Amerification

Amerification is the influence the United States of America on indigenous and colonized peoples under the United States. For other uses, see Americanization (disambiguation).
Amerification is a form of cultural assimilation process during which indigenous peoples and internal national communities, voluntarily or not, give up their culture and language in favor of an American one. This is similar to Russification and is a specific form of colonialism.
In a historical sense, the term refers to both official and unofficial policies of United States to indigenous peoples in North America, Hawaii, Guam, American Samoa, Puerto Rico and Philippines (during the American period) aimed at perpetuating American social, cultural, and economic domination.

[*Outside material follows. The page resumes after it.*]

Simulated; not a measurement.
{"formula": "Fr2U2S5", "space_group": "Cmce", "property": "effective masses", "method": {"name": "r²SCAN+rVV10 without spin–orbit coupling or phonons, as the bare bands' conductivity masses, averaged over each edge's carriers at 300 K", "program": "The DFT code and BoltzTraP2 26.3.1"}, "notes": ["A carrier's mass is the harmonic mean over directions.", "The distance to the next band is the least at one k-point, among the states within 0.1 eV of the edge.", "The masses are averaged over magnetic domains.", "The moments are held in their order, which a real crystal may have lost at 300 K. Another order, even of nearly the same energy, can halve or double a heavy mass.", "Values are capped at 50 mₑ. A heavier mass is only rough, and the interpolation's noise can make it far too light.", "In reality an actinide's 5f bands are much changed by spin–orbit coupling and by correlation, which are left out, so the figures for any edge that is made of them are only a rough guide.", "The remaining notes are on the crystal's structure and ground state.", "Nearly all the compounds of Fr from which the hull is built are copies of like elements' compounds, so a missing competing phase is likelier than usual.", "A partly filled 5f shell has several states in r²SCAN, and a calculation can end in one that is up to 0.1 eV per atom above the lowest, with another gap and another ranking of the magnetic orders.", "The ground state's moments on uranium are the spins alone, without the orbital moments that spin–orbit coupling brings. The real moments on uranium, and their order, may be quite different, or they may vanish.", "r²SCAN puts the filled 5f levels of uranium too high and the empty ones too low, so the real gap may be much wider than r²SCAN's.", "With spin–orbit coupling a gap in r²SCAN+rVV10 is usually too narrow, so it needn't be nearer the real one than the gap without.", "r²SCAN+rVV10 can choose the wrong magnetic order, or give one to a crystal that really has none."], "caution": "Some of these results are doubtful; see the notes after them.", "structure": {"cell": {"a": 17.064, "b": 7.709, "c": 7.716}, "sites": [["Fr", "8d", 0.2086, 0, 0], ["U", "8f", 0, 0.1643, 0.3358], ["S", "4a", 0, 0, 0], ["S", "16g", 0.0996, 0.1431, 0.643]], "relaxed_in": "r²SCAN+rVV10", "starting_structure": "a guess, made by putting other elements into another crystal's structure, with its cell estimated from like compounds, by learned potentials and a fit to DFT's volumes"}, "values": {"electron_mass_mₑ": 9.3, "electron_masses_by_direction_mₑ": {"along b": 6.3, "along c": 6.5, "along a": "over 50"}, "electron_density_of_states_mass_mₑ": 5.8, "effective_density_of_conduction_states_at_300_K_per_cm3": 3.5e+20, "distance_to_the_next_conduction_band_of_its_spin_eV": 0.0, "hole_mass_mₑ": 11, "hole_masses_by_direction_mₑ": {"along b": 7.8, "along c": 7.9, "along a": "over 50"}, "hole_density_of_states_mass_mₑ": 6.4, "effective_density_of_valence_states_at_300_K_per_cm3": 4.1e+20, "distance_to_the_next_valence_band_of_its_spin_eV": 0.05}, "ground_state": {"method": "r²SCAN+rVV10", "program": "dft", "energy_above_hull_meV_per_atom": 0, "magnetic_order": "antiferromagnetic"}, "notes_on_the_results": {"notes": ["Electrons: 6.35 mₑ along b, 6.46 along c and 100 along a, with a harmonic mean of 9.32. Their density-of-states mass, with all bands and valleys, is 5.84 mₑ. At the edge's own wavevector, the next band of its spin lies 0.15 eV higher. Among the states within 0.1 eV of the edge, that vertical distance falls to zero.", "Holes: 7.80 mₑ along b, 7.89 along c and 69 along a, with a harmonic mean of 11.1. Their density-of-states mass, with all bands and valleys, is 6.43 mₑ. At the edge's own wavevector, the next band of its spin lies 0.14 eV lower. Among the states within 0.1 eV of the edge, that vertical distance falls to about 0.05 eV.", "The gap of these bands, 0.71 eV, is well under HSE06's, 1.97, so their edges may be other states than the real ones, or have other shapes.", "The magnetic cell is twice as large as the crystal's primitive cell. That folds the bands, so the next band can be the same one, brought from another wavevector.", "The remaining notes are on the crystal's structure and ground state.", "The ground state's band edges weren't searched for again with spin–orbit coupling, so its gap with that may be too wide."], "on_the_method": {"known_error": "We have no test on magnets or on bands as narrow as its electrons' and holes', whose masses depend strongly on the functional, and whose real carriers often hop as small polarons."}}, "run_times": {"this_property": ["r²SCAN+rVV10 single point with band energies, 6 runs (36 atoms, 144 k-points, spin-polarised): from 13 min (bands at 160 k-points) to 35 min (bands at 196 k-points) on 32 vCPUs, summing to 1.9 h.", "BoltzTraP2, band interpolation and Boltzmann transport (36 atoms, 40 bands, 203 irreducible k-points): 5 s on 4 vCPUs (AMD EPYC).", "Together these used 62 vCPU-hours."]}}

The major areas of Amerification are politics and culture. In politics, an element of Amerification is assigning white Americans to leading administrative positions in national and educational institutions. In culture, Amerification primarily amounts to domination of the English language in official business, the legal system and strong influence of the English language on national literature. The shifts in demographics and transmigration in favour of the white American population are sometimes considered as a form of Amerification as well. It also includes the removing or co-opting existing forms of self-governance, political institutions, and cultural forms as in the case of Hawaii to bring about changes more favourable to American interests and American settlers.
Analytically, it is helpful to distinguish Amerification, as a process of changing one's ethnic self-label or identity from a non-American ethnonym to an American one, from Americanization which is merely the spread of the English language and American culture into cultures and regions globally.